I couldn’t remember plot details clearly it had been decades since I read the books and I frequently pestered Michael with questions about things that seemed wrong to me. Quite often, they were deviations, but not always. It frustrated me not to remember clearly.

 Sometime between those two seasons, Nick returned all 14 of the books. Michael reread the whole series yet again. I looked at them in their neat rows on a prominent shelf and started thinking maybe I’d read them too. But I didn’t start — until last week.

 Battered by news that made me cringe and cry and rage all at the same time, I decided to sink myself so deeply into fantasy that I blocked out reality. I’m almost finished with Book Two in less than a week, and these are 900-1000 page books.

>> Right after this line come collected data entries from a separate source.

First-principles data

DFT (PBEsol) run on Ni4Co(100) surface in C2/m, t_film = 10.6 Å finished: magnetic moment = 0.86 μB per atom
HISS run on SnMnTl2Cl6 in R-3 (remark: not the ground state) finished: magnetic moment = 0.50 μB per atom
LDA+SOC run on CoIr8(100) surface in I4/mmm, t_film = 4.0 Å finished: magnetic moment = 0.24 μB per atom
r2SCAN meta-GGA run on PtCoSr2O6, film, in (100) orientation,, approx. thickness 8 Å, S instead of the outermost O finished: magnetic moment = 0.35 μB per atom
DFT (PBEsol) run on IrFe5(101) surface in P4/mmm, t_film = 10.7 Å finished: magnetic moment = 2.12 μB per atom
DFT (PBEsol) run on Ti2Sm2O5S2(101) surface in I4/mmm, t_film = 11.2 Å finished: magnetic moment = 0.91 μB per atom
MS1 run on Cr(311) surface in Im-3m, t_film = 3.8 Å (remark: doubtful) finished: magnetic moment = 0.51 μB per atom
HSE06 hybrid DFT run on Mn2IrAl in F-43m, (110) surface, 4.1 Å film finished: magnetic moment = 2.31 μB per atom
r2SCAN meta-GGA run on IrCo5Ni in I4mm finished: magnetic moment = 1.52 μB per atom
HSE06 hybrid DFT run on FeCo3 in I4/mmm, (100) surface, 8.7 Å film finished: magnetic moment = 2.19 μB per atom
DFT (PBEsol) run on NiRh3(100) surface in I4/mmm, t_film = 5.6 Å (remark: doubtful) finished: magnetic moment = 0.11 μB per atom
DFT (PBEsol) run on CeOBiS2 in P4/nmm finished: magnetic moment = 0.14 μB per atom
BEEF-vdW run on Ir3FeRu, film, in (001) orientation,, thickness t ≈ 10 Å (ordered-cell indices), Pd substitution at the outermost Ir sites finished: magnetic moment = 0.37 μB per atom
HSE06 hybrid DFT run on GaMnGe in I4/mmm finished: magnetic moment = 1.19 μB per atom; vs expt.: GaMnGe (Cu2Sb type, P4/nmm): saturation moment per atom = 0.553 μB
r2SCAN meta-GGA run on Ba2MnSi3 in Fmmm finished: magnetic moment = 0.70 μB per atom
HSE06 hybrid DFT run on InCo2Mn in Fm-3m finished: magnetic moment = 1.74 μB per atom
HSE06 hybrid DFT run on RuTlCs2F6(110) surface in Fm-3m, t_film = 6.5 Å finished: magnetic moment = 0.10 μB per atom
DFT (PBEsol) run on NiPt3Co4(010) surface in Immm, t_film = 7.5 Å finished: magnetic moment = 1.18 μB per atom
PBEsol+SOC run on CrCuBaTe3(010) surface in P2_1/m, t_film = 4.2 Å finished: magnetic moment = 0.50 μB per atom
r2SCAN meta-GGA run on MnHfO4(010) surface in P2/c, t_film = 15.4 Å (remark: not the ground state) finished: magnetic moment = 0.50 μB per atom
HSE06 hybrid DFT run on NiNbO4 in C2/m, (100) surface, 11.4 Å film finished: magnetic moment = 0.17 μB per atom
r2SCAN+rVV10 run on Ti2MnS6 in C2/m finished: magnetic moment = 0.33 μB per atom
HSE12s run on CuPt3Mn(001) surface in Cmcm, t_film = 7.7 Å (remark: not the ground state) finished: magnetic moment = 1.02 μB per atom
DFT-LDA run on NiPd2, film, in (001) orientation,, ~12 Å thick ({110} of the parent cubic lattice), outermost Pd replaced by Cu finished: magnetic moment = 0.33 μB per atom
optB88-vdW run on AlCo3Mn2(010) surface in Cmmm, t_film = 5.9 Å finished: magnetic moment = 1.34 μB per atom
DFT (PBEsol) run on ULi2Br6(110) surface in C2/m, t_film = 11.4 Å finished: magnetic moment = 0.22 μB per atom
r2SCAN meta-GGA run on FeCo2Ge2 in Pmma finished: magnetic moment = 0.66 μB per atom
DFT (PBEsol) run on InRh2Pu2(100) surface in P4/mbm, t_film = 7.4 Å finished: magnetic moment = 2.04 μB per atom
DFT (PBEsol) run on NiPd2VGe2(001) surface in P2_1/m, t_film = 14.4 Å finished: magnetic moment = 0.18 μB per atom
r2SCAN meta-GGA run on Al6Pt2Ti3Ta in P3m1 finished: magnetic moment = 0.21 μB per atom
r2SCAN meta-GGA run on Sc4Ru3Co in I4/mmm, (100) surface, 4.4 Å film finished: magnetic moment = 0.31 μB per atom
DFT (PBEsol) run on CoRhIrRu2 in C2/c finished: magnetic moment = 0.15 μB per atom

 It isn’t working perfectly. I still know the horrible events of the world and of our country because I’m still connected to the news cycle. But when I’m reading, I am so engrossed in the complexities of that story that I get a reprieve from reality. And that’s all I want, a reprieve.

 I’m not trying to pretend the bad news and, frankly, evil, isn’t still out there and getting worse by the day. But in Jordan’s books, the good guys and the evildoers are battling on a cosmic level, and good seems to win somehow, even when things seem hopeless. It is encouraging.

 One lesson of the series is that this battle between good and evil is never-ending. It seems worse when we are in the middle of it, like right now, but it’s happened before and goodness has prevailed. Another lesson is that people are surprising. A good guy turns out to be corrupted; a bad guy has an epiphany and changes sides. What you think you know isn’t real until you see it happen.

 I have a bit of Book Two plus 12 additional books left to read in the Wheel of Time. That should take me through winter. By springtime, I’m praying that things in our world will be looking up as much as they improved in the Wheel of Time’s world. If not, I have several more fantasy series that I haven’t read in years. Good always wins in those books, too.

 What gives you hope and comfort these days?